We recently created a small tool to analyze Android apps for secret leaks and this was appreciated in the infosec community. This inspired us to create GitLeaks.com , a search engine for exposed secrets on GitHub, Bitbucket, in Android app clients and later the whole web. We launched a beta version of it on Hacker News for initial feedback. The feedback was mixed with few people objecting to the search functionality and our account upgrade functionalities while others saw this as a cool tool. We disabled search for the time being sensing we have been unable to communicate our intention better.
Some of the people on the HN thread suggested we should inform the users that a key was being leaked. There is no way we could inform millions of users without being banned from GitHub due to abuse. If there is someone who could do this the best, it is Github the platform where the secrets are exposed and with an army of engineers it is a matter of couple of days to do this. We are open to work with GitHub if they would like to make secret leaks detection a feature on their platform.
Another point of discussion was we were “exposing people’s secret” which is funny since the data is public and the secrets are searchable via the GitHub interface. We simply optimised the search to focus on secrets and provided a way to check your own GitHub account for leaks. Shodan, the popular search engine for open ports is seen as a great infosec tool even when it can be used for bad purposes with their paid account. Insecam lists realtime stream of thousands of open IP cameras around the world. Someone writing or publicising that a website does not use HTTPS does not make them a criminal. Products like Shodan, Insecam or GitLeaks will eventually make the world more secure.
Now coming to the paid accounts. We have limited queries to 30 per month for free users who are logged-in. Taking a leaf out of Shodan, we will display only the first page and not two pages as earlier if you are not logged in. Maintaining and working on the search infrastructure costs us real money and the paid accounts are simply a way to cover the costs. If you are feeling generous, please contact us at firstname.lastname@example.org and donate to cover our annual cost and we will stop the paid accounts.

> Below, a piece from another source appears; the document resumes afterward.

some tenths of an eV from a true saddle.", "Bonds that the equation doesn't show have changed in the products on the surface (Ti128–S193 parted), and its energy includes that."]}}], "rates": {"celsius": [250, 400, 550], "gas_pressure_Pa": 10, "log10_collisions_with_a_site_per_second": [4.1, 4.1, 4.0], "the_whole_molecule": {"vibrations": "estimated", "entropy_of_adsorption_J_per_mol_K_at_400_C_and_1_bar": -175, "desorption": {"log10_rate_constant_per_second": {"r²SCAN+rVV10": ["at once", "at once", "at once"], "rev-vdW-DF2": ["at once", "at once", "at once"], "optB88-vdW": [12.8, "at once", "at once"]}}, "log10_share_of_sites_taken_if_it_did_not_react": {"r²SCAN+rVV10": [-9.6, -10.4, -10.9], "rev-vdW-DF2": [-10.3, -11.0, -11.3], "optB88-vdW": [-8.7, -9.7, -10.3], "spread": [1.6, 1.3, 1.0]}}, "reactions": [{"equation": "MoO₂Br₂ → MoO₂Br* + Br*", "note": "A constrained structure stands in for its transition state, so its rate is rough.", "vibrations": "from the clean face and estimated", "over_its_transition_state_from_the_bound_molecule": {"log10_prefactor_per_second_at_400_C": 12.2, "log10_rate_constant_per_second": {"r²SCAN+rVV10": [6.9, 8.0, 8.8], "rev-vdW-DF2": [6.2, 7.5, 8.4], "optB88-vdW": [6.9, 8.1, 8.8], "spread": [0.7, 0.6, 0.4]}}, "log10_rate_per_site_per_second_if_it_were_the_only_reaction": {"r²SCAN+rVV10": [-2.7, -2.4, -2.1], "rev-vdW-DF2": [-4.2, -3.5, -3.5], "optB88-vdW": [-1.8, -1.6, -2.0], "spread": [2.4, 1.9, 1.5]}}, {"equation": "[C₄H₉S]* + MoO₂Br₂ → Br* + [C₄H₉S]MoO₂Br*, where the inhibitor's group is in square brackets", "note": "A constrained structure stands in for its transition state, so its rate is rough. By r²SCAN+rVV10 at 550 °C its product mostly falls back, so its rate rests on the assumed further step, and would be higher if that is quicker.", "vibrations": "estimated", "over_its_transition_state_from_the_bound_molecule": {"log10_prefactor_per_second_at_400_C": 12.3, "arrhenius_activation_energy_eV_at_400_C": {"r²SCAN+rVV10": 0.24, "rev-vdW-DF2": 0.71, "optB88-vdW": 0.69}, "log10_rate_constant_per_second": {"r²SCAN+rVV10": [10.0, 10.5, 10.8], "rev-vdW-DF2": [5.5, 7.0, 8.0], "optB88-vdW": [5.7, 7.1, 8.1], "spread": [4.5, 3.5, 2.8]}}, "log10_reverse_rate_constant_per_second": {"r²SCAN+rVV10": [-5.4, -1.3, 1.4], "rev-vdW-DF2": [-4.5, -0.5, 2.0], "optB88-vdW": [-4.7, -0.7, 1.8], "spread": [0.9, 0.8, 0.6]}, "log10_rate_of_first_reaching_its_product_per_site_per_second": {"r²SCAN+rVV10": [0.4, 0.1, -0.1], "rev-vdW-DF2": [-4.8, -4.0, -3.4], "optB88-vdW": [-3.0, -2.6, -2.2], "spread": [5.2, 4.1, 3.3]}, "log10_rate_per_site_per_second_if_it_were_the_only_reaction": {"r²SCAN+rVV10": [0.4, 0.0, -1.5], "rev-vdW-DF2": [-4.8, -4.1, -5.4], "optB88-vdW": [-3.0, -2.7, -4.1], "spread": [5.2, 4.1, 3.9]}}]}}, "run_times": ["annealing of the layer with the learned potential PET-MAD and D3(BJ), 2 runs (286 to 300 atoms): 667 to 827 s each on 32 vCPUs (Intel Xeon).", "search for the precursor's poses on the layer with the learned potential PET-MAD and D3(BJ), 2 runs (291 to 305 atoms): 776 to 826 s each on 32 vCPUs (AMD EPYC).", "search for the precursor's reaction in the layer with the learned potential PET-MAD and D3(BJ), 4 runs (291 to 305 atoms): 3,515 to 5,412 s each on 32 vCPUs (AMD EPYC).", "r²SCAN+rVV10 relaxation of a molecule in the DFT code, with the learned potential PET-MAD choosing the steps, 3 runs (5 to 18 atoms): 19 to 60 s each on 8 vCPUs (AMD EPYC).", "r²SCAN+rVV10 single point of a molecule in the DFT code, with a search for lower electronic states, 3 runs (5 to 18 atoms): 58 to 82 s each on 8 vCPUs (AMD EPYC, Intel Xeon).", "r²SCAN+rVV10 relaxation, with the learned potential PET-MAD choosing the steps, 11 runs (273 to 305 atoms): 249 to 1,339 s each on 32 vCPUs (AMD EPYC, Intel Xeon).", "anneals by molecular dynamics, and relaxations with a learned potential, and not DFT, 6 runs (291 to 305 atoms): 173 to 192 s each on one shared H100.", "r²SCAN+rVV10 single point, with a search for lower electronic states, 19 runs (273 to 305 atoms): 447 to 4,225 s each on 32 vCPUs (AMD EPYC, Intel Xeon).", "r²SCAN+rVV10 relaxation, with the learned potential PET-MAD choosing the steps, 6 runs (286 to 300 atoms): 110 to 1,928 s each on 16 vCPUs (AMD EPYC, Intel Xeon).", "r²SCAN+rVV10 search for a saddle in the DFT code, with the learned potential PET-MAD choosing the steps, 3 runs (291 to 305 atoms): 1,871 to 5,376 s each on 32 vCPUs (AMD EPYC, Intel Xeon).", "r²SCAN+rVV10 held relaxation, with the learned potential PET-MAD choosing the steps, 7 runs (291 to 305 atoms): 211 to 2,165 s each on 32 vCPUs (AMD EPYC, Intel Xeon).", "r²SCAN+rVV10 held relaxation, with the learned potential PET-MAD choosing the steps, 2 runs (305 atoms): 480 to 1,283 s each on 60 vCPUs (AMD EPYC).", "r²SCAN+rVV10 single point, with a search for lower electronic states, 2 runs (305 atoms): 447 to 1,428 s each on 60 vCPUs (AMD EPYC, Intel Xeon).", "rev-vdW-DF2 single point, with a search for lower electronic states, 16 runs (273 to 305 atoms): 228 to 2,845 s each on 32 vCPUs (AMD EPYC, Intel Xeon).", "optB88-vdW single point, with a search for lower electronic states, 16 runs (273 to 305 atoms): 320 to 2,083 s each on 32 vCPUs (AMD EPYC, Intel Xeon).", "rev-vdW-DF2 single point of a molecule in the DFT code, with a search for lower electronic states, 3 runs (5 to 18 atoms): 26 to 202 s each on 8 vCPUs (AMD EPYC, Intel Xeon).", "optB88-vdW single point of a molecule in the DFT code, with a search for lower electronic states, 3 runs (5 to 18 atoms): 45 to 196 s each on 8 vCPUs (Intel Xeon).", "rev-vdW-DF2 single point, with a search for lower electronic states, 2 runs (305 atoms): 876 to 1,183 s each on 60 vCPUs (Intel Xeon).", "optB88-vdW single point, with a search for lower electronic states, 2 runs (305 atoms): 447 to 571 s each on 60 vCPUs (AMD EPYC, Intel Xeon)."]}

The next point was about abuse by criminals. It would be extremely naive to assume that the bad guys are sitting waiting for products like GitLeaks to come out in order for them to exploit. The best way to go about is always creating awareness and not pushing matters under the rug. We have already limited search results for anonymous accounts to a single page of result and would be denying use from newly created GitHub accounts (accounts created after GitLeaks release) since there is no value for them right now anyway.
Around 10000 people tried to use GitLeaks.com on 17th February. Most of them left disappointed after being greeted with our message of disabled search and pointing to the discussion. We are sorry. GitLeaks is now open and we shall be adding new sources, features and refresh the data over time.